List the three characters from Kim Stanley Robinson's Mars novels whom the review of those books mentions by name.

EXCERPT PROVIDED
++++++++++++++++++++

No, this is not a political statement but a review of Kim Stanley Robinson’s Mars novels (Red Mars, Green Mars, Blue Mars) … see? They go from Red to Blue. And since these were published from 1992- 1996, pre-date that whole silly red state/blue state thing, which is in itself wrong because red is the color of Marxism and what we currently consider red states are as far from Marxism as the color blue is, or was, until Tim Russert
thought he’d be cute in the 2000 election and switched the colors and for reasons I still don’t get, everyone has followed along. I mean, all you have to do is take a casual glance at Soviet flags
to see what red really stands for. But it may be appropriate here because Robinson’s Mars moves from a free and downright anarchic society in the first book to an unbelievably sophisticated (and unrealistic) communo-socialist-capitalist-barter system in the last one. Red to Blue. Get it?
The story itself is fairly straightforward: Earth selects 100 people (dubbed the First Hundred. Catchy) to colonize Mars and, from their arrival to about 200 years later, Mars is turned from an arid, dead, frozen hell into somewhat of a nice place, say Alaska in the summertime. Replete with polar bears. No seriously; Ann Clayborne, one of the highlighted characters who manages to survive through all three novels, gets chased by a polar bear while hiking the outback. There are about ten highlighted First Hundred characters, from John Boone, the first man on Mars, to Hiroko Ai, a ghostly highly influential non-presence from Green Mars on (but hold on, she’s actually everywhere. Even back on Earth), who bring the story along, from training in the Arctic to sailing on Martian seas. Then there are the children of the Hundred, decanted mostly from various in vitro tubes (with a few natural childbirth outliers here and there) and immigrants and later arrivals and spies and cops and paramilitaries all over the place who add their two cents but, mostly, it’s the story of these ten or so First Hundred, over a couple hundred years. Wait, what? Yeah, folks are living well past their shelf life, thanks to Martian science, which is science done on Mars, as opposed to done on Earth, which somehow becomes tainted and evil if it’s done on Earth, unlike the science on Mars, which is pure. Depending on your viewpoint.

++++++++++++++++++++

SUPPLIED RECORDS
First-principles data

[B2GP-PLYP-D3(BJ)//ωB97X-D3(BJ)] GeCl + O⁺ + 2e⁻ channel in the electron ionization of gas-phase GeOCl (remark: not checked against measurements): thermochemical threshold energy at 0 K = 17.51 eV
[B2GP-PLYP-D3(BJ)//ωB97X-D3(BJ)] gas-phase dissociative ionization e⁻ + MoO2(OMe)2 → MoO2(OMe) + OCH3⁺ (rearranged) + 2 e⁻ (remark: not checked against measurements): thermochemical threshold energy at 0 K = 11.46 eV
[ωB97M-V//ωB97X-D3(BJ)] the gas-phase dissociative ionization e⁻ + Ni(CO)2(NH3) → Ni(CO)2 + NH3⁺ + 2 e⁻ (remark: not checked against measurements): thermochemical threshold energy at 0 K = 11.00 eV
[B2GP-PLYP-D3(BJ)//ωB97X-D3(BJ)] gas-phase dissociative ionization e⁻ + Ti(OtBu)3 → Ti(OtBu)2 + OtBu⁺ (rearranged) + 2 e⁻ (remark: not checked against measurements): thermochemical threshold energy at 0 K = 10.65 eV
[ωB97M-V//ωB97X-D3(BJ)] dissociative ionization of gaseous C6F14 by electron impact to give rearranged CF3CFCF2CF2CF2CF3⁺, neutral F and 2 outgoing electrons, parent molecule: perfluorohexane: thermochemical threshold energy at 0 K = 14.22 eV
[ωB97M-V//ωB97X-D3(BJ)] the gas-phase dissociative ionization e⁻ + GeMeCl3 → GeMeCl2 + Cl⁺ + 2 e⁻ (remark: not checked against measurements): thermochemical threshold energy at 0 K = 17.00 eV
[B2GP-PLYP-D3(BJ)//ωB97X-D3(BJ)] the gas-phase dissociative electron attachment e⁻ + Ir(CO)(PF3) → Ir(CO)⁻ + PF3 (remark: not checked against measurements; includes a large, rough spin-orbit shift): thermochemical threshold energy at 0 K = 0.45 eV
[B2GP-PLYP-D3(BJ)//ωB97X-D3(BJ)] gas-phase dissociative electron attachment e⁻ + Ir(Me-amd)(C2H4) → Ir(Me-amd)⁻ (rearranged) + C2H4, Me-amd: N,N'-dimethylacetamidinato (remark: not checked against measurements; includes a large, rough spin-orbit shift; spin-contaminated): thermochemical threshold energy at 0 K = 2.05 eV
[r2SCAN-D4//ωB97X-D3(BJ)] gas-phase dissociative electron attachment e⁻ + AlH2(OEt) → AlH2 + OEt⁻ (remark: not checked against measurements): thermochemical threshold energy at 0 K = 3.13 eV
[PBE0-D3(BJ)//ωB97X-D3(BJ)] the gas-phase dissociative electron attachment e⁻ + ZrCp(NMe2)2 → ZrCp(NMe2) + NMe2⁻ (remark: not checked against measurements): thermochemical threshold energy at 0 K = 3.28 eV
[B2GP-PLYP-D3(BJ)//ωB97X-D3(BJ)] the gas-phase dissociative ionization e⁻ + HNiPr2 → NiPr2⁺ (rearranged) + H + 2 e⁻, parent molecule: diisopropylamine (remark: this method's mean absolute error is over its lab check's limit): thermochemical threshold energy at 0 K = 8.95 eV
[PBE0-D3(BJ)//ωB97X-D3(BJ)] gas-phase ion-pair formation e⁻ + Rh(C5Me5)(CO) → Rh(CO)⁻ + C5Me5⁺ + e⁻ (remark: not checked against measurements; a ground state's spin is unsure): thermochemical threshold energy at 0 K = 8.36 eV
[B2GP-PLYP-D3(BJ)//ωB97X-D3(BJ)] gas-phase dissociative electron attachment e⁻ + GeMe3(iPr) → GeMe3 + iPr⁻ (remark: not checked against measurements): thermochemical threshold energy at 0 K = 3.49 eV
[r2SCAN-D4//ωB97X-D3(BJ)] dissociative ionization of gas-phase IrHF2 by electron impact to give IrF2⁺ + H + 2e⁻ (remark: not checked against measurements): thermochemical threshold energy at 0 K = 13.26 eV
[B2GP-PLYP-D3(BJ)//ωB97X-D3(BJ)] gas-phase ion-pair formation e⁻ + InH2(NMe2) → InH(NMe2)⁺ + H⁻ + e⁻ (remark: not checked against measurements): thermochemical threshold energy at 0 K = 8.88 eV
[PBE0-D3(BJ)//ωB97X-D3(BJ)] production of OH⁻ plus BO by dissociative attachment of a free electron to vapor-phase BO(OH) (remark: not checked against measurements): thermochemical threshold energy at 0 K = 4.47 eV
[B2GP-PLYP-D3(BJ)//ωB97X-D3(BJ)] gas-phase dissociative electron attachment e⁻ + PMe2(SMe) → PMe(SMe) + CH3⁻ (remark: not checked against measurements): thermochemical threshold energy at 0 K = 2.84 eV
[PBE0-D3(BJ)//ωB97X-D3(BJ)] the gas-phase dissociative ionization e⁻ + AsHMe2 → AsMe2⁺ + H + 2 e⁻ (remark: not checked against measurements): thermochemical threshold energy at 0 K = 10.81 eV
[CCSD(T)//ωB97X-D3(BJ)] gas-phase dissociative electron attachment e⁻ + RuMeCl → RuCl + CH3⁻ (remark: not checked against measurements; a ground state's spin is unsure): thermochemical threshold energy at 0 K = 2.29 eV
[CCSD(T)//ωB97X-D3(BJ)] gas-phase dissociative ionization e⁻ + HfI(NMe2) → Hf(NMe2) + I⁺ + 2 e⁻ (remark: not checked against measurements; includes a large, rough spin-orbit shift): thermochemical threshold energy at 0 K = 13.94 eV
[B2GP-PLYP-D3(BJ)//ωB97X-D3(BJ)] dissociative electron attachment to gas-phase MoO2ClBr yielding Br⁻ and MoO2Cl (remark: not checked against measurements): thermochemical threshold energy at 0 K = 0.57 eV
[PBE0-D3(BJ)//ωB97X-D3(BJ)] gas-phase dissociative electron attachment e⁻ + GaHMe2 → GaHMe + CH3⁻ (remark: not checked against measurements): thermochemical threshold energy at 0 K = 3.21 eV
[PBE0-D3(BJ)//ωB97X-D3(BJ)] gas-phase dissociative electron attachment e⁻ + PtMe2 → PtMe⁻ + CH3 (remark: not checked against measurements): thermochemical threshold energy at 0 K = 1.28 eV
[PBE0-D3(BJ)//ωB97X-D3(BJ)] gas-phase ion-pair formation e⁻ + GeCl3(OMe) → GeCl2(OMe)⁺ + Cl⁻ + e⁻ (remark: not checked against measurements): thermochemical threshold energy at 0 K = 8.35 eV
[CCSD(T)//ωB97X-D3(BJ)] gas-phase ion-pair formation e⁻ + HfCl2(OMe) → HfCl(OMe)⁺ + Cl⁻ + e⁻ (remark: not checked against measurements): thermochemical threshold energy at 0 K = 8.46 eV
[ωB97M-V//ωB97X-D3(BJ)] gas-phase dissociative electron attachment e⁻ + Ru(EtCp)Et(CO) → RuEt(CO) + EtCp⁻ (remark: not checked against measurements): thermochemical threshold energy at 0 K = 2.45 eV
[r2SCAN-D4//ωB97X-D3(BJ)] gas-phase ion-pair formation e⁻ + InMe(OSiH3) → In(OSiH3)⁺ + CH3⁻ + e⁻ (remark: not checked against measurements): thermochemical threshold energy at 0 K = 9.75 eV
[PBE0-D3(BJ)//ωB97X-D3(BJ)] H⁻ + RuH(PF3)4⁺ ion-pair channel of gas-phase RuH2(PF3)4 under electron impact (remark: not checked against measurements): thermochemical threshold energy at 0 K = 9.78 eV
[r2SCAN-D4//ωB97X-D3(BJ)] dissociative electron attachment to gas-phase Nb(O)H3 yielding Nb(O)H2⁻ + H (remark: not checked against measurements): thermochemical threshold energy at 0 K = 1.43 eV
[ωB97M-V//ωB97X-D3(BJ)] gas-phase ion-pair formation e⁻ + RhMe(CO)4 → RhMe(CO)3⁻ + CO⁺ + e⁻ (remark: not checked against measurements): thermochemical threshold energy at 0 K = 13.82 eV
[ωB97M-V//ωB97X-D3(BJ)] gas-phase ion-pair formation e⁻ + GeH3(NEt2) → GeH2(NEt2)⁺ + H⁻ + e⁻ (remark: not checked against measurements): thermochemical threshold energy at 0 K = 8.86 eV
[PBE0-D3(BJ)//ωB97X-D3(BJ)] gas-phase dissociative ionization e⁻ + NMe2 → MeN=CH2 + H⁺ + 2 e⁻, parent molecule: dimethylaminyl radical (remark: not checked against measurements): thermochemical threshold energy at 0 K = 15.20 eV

++++++++++++++++++++

SOLUTION TO THE PROBLEM
Ann Clayborne, John Boone and Hiroko Ai.